This month, Nature Human Behaviour published their first Registered Reports.
Skylar Brannon and colleagues show that, counter to predictions, exogenous testosterone increased sensitivity to norms in moral dilemmas.
Joyce He and Stéphane Côté find that self-insight into emotional and cognitive abilities is not related to higher adjustment. Read the story behind the paper here.
Nature Sustainability published two papers on shifts to sustainable diets.
Yuki Asano and Gesa Biermann find an increase in vegan and vegetarian recipes in an analysis of over 240,000 online recipes, and in users switching to and keeping these diets.
Sibel Eker and coauthors link a behavioural diet shift model to an integrated assessment model to identify the main drivers of global diet change and its implications for the food system.
Two papers examined the link between memory and perception.
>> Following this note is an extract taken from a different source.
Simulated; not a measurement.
{"formula": "MgRh2Sn4", "space_group": "R-3m", "property": "Bader charges", "method": {"name": "r²SCAN, with Bader's analysis of the density", "program": "our DFT code", "known_error": "In our tests on over 100 crystals, our DFT code's and VASP's mean charges of an element differed by 0.01 e in the median, and by about 0.3 e at most, in perchlorates, where our DFT code's match a calculation with all the electrons."}, "notes": ["Sites are numbered by element in the order of the structure's list, and are given only where an element's atoms differ by 0.05 e or more.", "A Bader charge is not an oxidation state: in a salt it's usually smaller, and in an alloy it also counts how the atoms share the space.", "Our own script averages the atoms' charges, and gives any maximum of the density on a bond between two like atoms of a non-metal or metalloid to those atoms.", "Electrons between the atoms, as in an electride, count as an atom's unless the density has a maximum there.", "The values leave out spin–orbit coupling."], "values": {"mean_charges_e": {"Mg": 1.53, "Rh": -1.19, "Sn": 0.21}, "charges_of_unlike_sites_e": {"Sn1": 0.52, "Sn2": -0.09}, "mean_basin_volumes_Å3": {"Mg": 7.4, "Rh": 22.5, "Sn": 25.2}}, "structure": {"cell": {"a": 4.395, "c": 27.497}, "sites": [["Mg", "3a", 0, 0, 0], ["Rh", "6c", 0, 0, 0.0989], ["Sn", "6c", 0, 0, 0.2], ["Sn", "6c", 0, 0, 0.3965]], "relaxed_in": "r²SCAN", "starting_structure": "a calculated one from the Alexandria database"}, "ground_state": {"method": "r²SCAN", "program": "our DFT code", "energy_above_hull_meV_per_atom": 27, "magnetic_order": "none"}, "run_times": {"this_property": ["Our DFT code, r²SCAN single point with Bader charges (7 atoms, 722 k-points): 24 s on 4 vCPUs (AMD EPYC)."]}}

Chunye Teng and Dwight Kravitz demonstrate bidirectional interference between visual working memory and low-level perception. (Nature Human Behaviour)
Maryam Hasantash and colleagues show that memory has a paradoxical impact on color appearance that is selective for faces when retinal mechanisms of color vision are impaired. (Nature Communications)
Other research published this month:
Jessica Jewell and coauthors estimate the climate impact of early retirement of coal power plants by members of the Powering Past Coal Alliance, and the prospects for expanding the alliance. Read the story behind the paper here. (Nature Climate Change)
Francisco Alpízar and colleagues test the impacts of a capacity-building workshop in a randomized adaptation project in Costa Rica. Read the story behind the paper here. (Nature Climate Change)
Paul Brockway and coauthors find that fossil fuels might have final energy return-on-investment ratios similar to renewables. (Nature Energy)
Ching Jin and coauthors find that early growth patterns in substitutive systems follow power laws rather than exponentials. Read the story behind the paper here. (Nature Human Behaviour)
Pontus Strimling and colleagues propose and validate a model that explains the connection between ideology and moral opinions. (Nature Human Behaviour)
Brooke Scelza and collaborators find that patterns of paternal investment predict cross-cultural variation in jealous response. Read the story behind the paper here. (Nature Human Behaviour)
Nim Tottenham and colleagues demonstrate young children switched to a preference for an aversive conditioned stimulus if acquisition occurred in the presence of their parent (Nature Human Behaviour)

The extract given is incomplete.